I recently read an amusing little article in the New York Times about one tourist’s misconception of the English tradition of tea.

In it, the author makes the common mistake of confusing high tea and afternoon tea. High tea, which sounds very regal and la-di-da actually is another word for the evening meal- like supper (also just called “tea.” Now go find five usages in the Harry Potter books.). Afternoon tea is what we think of when we imagine having tea with the Queen (or am I the only one who imagines that?). My 18th birthday was actually celebrated with an afternoon tea party, because of course it was.

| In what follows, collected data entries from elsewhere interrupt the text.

Simulation summary

Hf3Si, (111) film, about 7 Å thick / DFT-r2SCAN / average DOS within approximately ±0.2 eV of the Fermi level: 1.135 states/eV per atom
CsRbS$_2$ (space group Imm2), V$_\text{Cs}^{0}$, cell size N$_{atoms}$ = 32 / DFT-PBEsol (remark: doubtful: the moment doesn't fit the electron count, so bands are partly filled on this k-mesh) / total spin moment per cell: 0.695 μ_B / maximum local spin moment: 0.054 μ_B
CaCu$_2$As$_2$(11$\bar{2}$0) (space group P$\bar{3}$m1), d$_{slab}$ = 8.0 Å / DFT-r2SCAN / surface energy σ: 0.8 J m-2
Ba$_2$CdSe$_2$F$_2$ (space group P$\bar{4}$m2), Ba$_\text{i}^{0}$, cell size N$_{atoms}$ = 28 / DFT-PBEsol / calculated widest gap in the density of states around E$_F$: 1.181 eV / calculated ε(lowest unoccupied) − ε(highest occupied): 0.772 eV
Cu3O (space group P-31m) / DFT-r2SCAN / volume: 11 Å³ per atom
Li$_2$BaGeO$_4$ (space group I$\bar{4}$2m) / HISS+SOC / CBM effective mass: 0.47 mₑ
TaNbCo$_4$ (space group P$\bar{6}$m2), V$_\text{Ta}^{0}$, cell size N$_{atoms}$ = 36 / DFT-PBEsol / average DOS within approximately ±0.4 eV of the Fermi level: 1.371 states/eV per atom / DOS spin polarization near E$_F$: -8.18 % / total spin moment per cell: 9.652 μ_B / maximum local spin moment: 0.666 μ_B
Ca3CoRhO6 (space group R-3c), neutral Co vacancy, 44-atom cell / r2SCAN+rVV10 / total spin moment per cell: 14.99 μ_B / maximum local spin moment: 2.937 μ_B
BaCa2P2 (space group P-3m1), (10-11) surface, 10.8 Å film / optB88-vdW / electron affinity (EA): 1.9 eV
calcium tungstate (CaWO$_4$) (space group I4$_1$/amd), (100) face, d$_{slab}$ = 11.0 Å / r2SCAN+rVV10 / valence band maximum below the vacuum level: 7.9 eV
Li$_6$CoO$_4$ (space group P4$_2$/nmc), Na$_\text{Li}$ (site 2 of 2), 1 in every 24 substituted / PBEsol+DMFT / largest screened d-shell local moment in the paramagnetic phase: 2.851 μ_B / highest instantaneous on-site magnetic moment of the d electrons: 2.877 μ_B
Ca2LaIr (space group Pnma), (100) surface, 7.5 Å film / DFT-HSE06 (remark: doubtful: it includes the strain energy of another functional's geometry) / surface energy σ: 0.7 J m-2
Ti4CrGe3 (space group I4/mcm) / DFT-r2SCAN / volume: 15 Å³ per atom
LiRuO$_3$ (space group C2/m) / DFT-HSE06 (remark: doubtful: it includes the strain energy of another functional's geometry) / formation energy from the elements: -1.2 eV atom⁻¹
Rb2K2HgP2 (space group R-3m), Ag substituting for Hg, 1 in 4 / DFT-r2SCAN / total spin moment per cell: 1 μ_B / maximum local spin moment: 0.204 μ_B
RbPb$_2$Br$_5$ (space group I4/mcm), V$_\text{Rb}^{0}$, 32-atom supercell, referenced to the pure elements / DFT-HSE06 (remark: doubtful: it includes the strain energy of another functional's geometry) / ΔE$_f$: 5.3 eV
YMn2Ge2 (space group I4/mmm) / PBEsol+DMFT / largest screened d-shell local moment in the paramagnetic phase: 2.195 μ_B / highest instantaneous on-site magnetic moment of the d electrons: 2.776 μ_B
AlB2-type magnesium diboride, Re$_\text{Mg}$, 1 in every 24 substituted / BEEF-vdW / substitution energy E$_{sub}$: -0.6 eV
MnFe$_3$Ni$_2$(001) (space group C2/m), d$_{slab}$ = 5.2 Å / DFT-PBEsol / average DOS within approximately ±0.2 eV of the Fermi level: 0.935 states/eV per atom / DOS spin polarization near E$_F$: -43.89 % / maximum local spin moment: 3.501 μ_B
Cs$_2$PbCl$_2$IBr (space group Fmm2) / optB88-vdW / ΔE$_{mix}$ vs. I4/mmm Cs$_2$PbCl$_2$Br$_2$ and I4/mmm Cs$_2$PbCl$_2$I$_2$: 3.769 meV atom⁻¹
Y$_3$NbRu$_4$(110) (space group P4/mmm), d$_{slab}$ = 6.9 Å / DFT-r2SCAN / mean NN distance: 2.747 Å / slab thickness between the outermost nuclei: 5.144 Å / closest atom–atom distance: 2.537 Å
Ti$_2$NbCo, thin (110)-oriented layer, ~8 Å thick, indexed on the ordered crystal's axes, outermost Co replaced by Ir / DFT-PBEsol / mean NN distance: 2.603 Å / vertical distance between the top and bottom atoms: 6.584 Å / substituent–host NN distance in the slab: 2.517 Å
LaIrSiP (space group P4/nmm), Si$_\text{Ir}^{0}$, cell size N$_{atoms}$ = 32 / vdW-DF2 / average DOS within approximately ±0.4 eV of the Fermi level: 0.352 states/eV per atom
Pd$_9$AuSn$_2$ (space group P4/mmm), Au$_\text{Sn}^{0}$, 24-atom supercell, referenced to the pure elements / MS1 (remark: doubtful: it includes the strain energy of another functional's geometry) / ΔE$_f$: 1.9 eV
CaHfSb$_2$ (space group R$\bar{3}$m) / DFT (LDA) / average DOS within approximately ±0.4 eV of the Fermi level: 0.258 states/eV per atom
copper(III) fluoride (CuF$_3$), atomically thin sheet / MS1 / electron affinity (EA): 8.2 eV
CaNb3O6 (space group Immm), Cl substituting for O (site 3 of 3), 1 in 24 / DFT-HSE06 / average DOS within approximately ±0.4 eV of the Fermi level: 0.171 states/eV per atom
TaS$_2$H (space group R3m) / LDA (VWN) / calculated bandgap: 1.9 eV
Hf4S5Se3 (space group P3m1), Sc substituting for Hf (site 2 of 4), 1 in 12 / r2SCAN+rVV10 (remark: doubtful) / total spin moment per cell: 0.190 μ_B / maximum local spin moment: 0.031 μ_B
Ag$_2$ZnSiTe$_4$ (space group I$\bar{4}$2m), Ge$_\text{Si}$, 1 in every 5 substituted / DFT-PBEsol / substitution energy E$_{sub}$: 0.0 eV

Afternoon tea became a thing in the early 19th century when the Duchess of Bedford found she was a little peckish in the late afternoons during a period where it wasn’t fashionable to have dinner until 8 in the evening. So she started having tea and some sandwiches and then invited some friends to join her and BOOM a defining cultural tradition is born.

High tea, the tea of the masses, was called such because it was served at a normal, high table, instead of the impractical little wobbly tables used by the aristocracy for their afternoon tea.

There is also a thing called a “cream tea” which is just scones with clotted cream and jam served with tea. I hadn’t heard of such a thing until I visited my sister when she was studying abroad in Brighton and we had it. Delightful! And much, much cheaper than the full afternoon tea spread.

Typically when you have afternoon tea, the food comes out in a particular order. Scones and clotted cream first, tiny sandwiches second, and little cakes and pastries third. Or they might come out all together on a big tier of plates and then you can eat in whichever order with reckless abandon. You will also be given a selection of teas and your own little pot of hot water to steep it in.

Some tea etiquette:

  • Sticking your pinkie out is an affectation, it should gently curve around the other fingers.

  • Eat scones the same way you would eat any roll at the table- break off bite sized pieces and put a small portion of cream and jam on and then eat and repeat.

  • Look into your tea cup when sipping instead of staring at your companions.

  • Don’t leave your spoon in your cup, rest it on the saucer.

  • If you are provided with a tea strainer, rest it over the top of your cup, pour the tea through it into the cup, and remove the strainer. There should be a little dish to put the wet strainer on.

  • Traditionally, milk was put in the cup before the tea because older teacups had a tendency to crack when the hot tea was added. However, both are acceptable today, according to your own taste.

  • If the sugar is served in cubes, use the provided tongs to serve yourself instead of your spoon or fingers.

  • If lemon wedges are provided, they might be tied up in a cheesecloth so that they can be squeezed without the seeds flying out. Place used lemon wedges on the side of your saucer if there is no plate provided for them.

  • The spout of the teapot should face the host(ess) when using one teapot for a group.

  • When sipping your tea, lift only your cup and leave the saucer on the table.


2 thoughts on “Tea Etiquette

  1. I was taught to eat a scone by tearing a whole scone in half round the middle, with cutting it being a huge insult, then spreading each half with jam and cream. They were then eaten like a pastry.

    • While that is a delicious way to eat a scone (and I do it myself in private), in public all breads should be torn into bite sized pieces and spread with butter/cream/whatever before being eaten. A lot of people don’t realize it, because it DOES seem counter-intuitive, but it is a pretty important part of table manners that has definitely not gone away.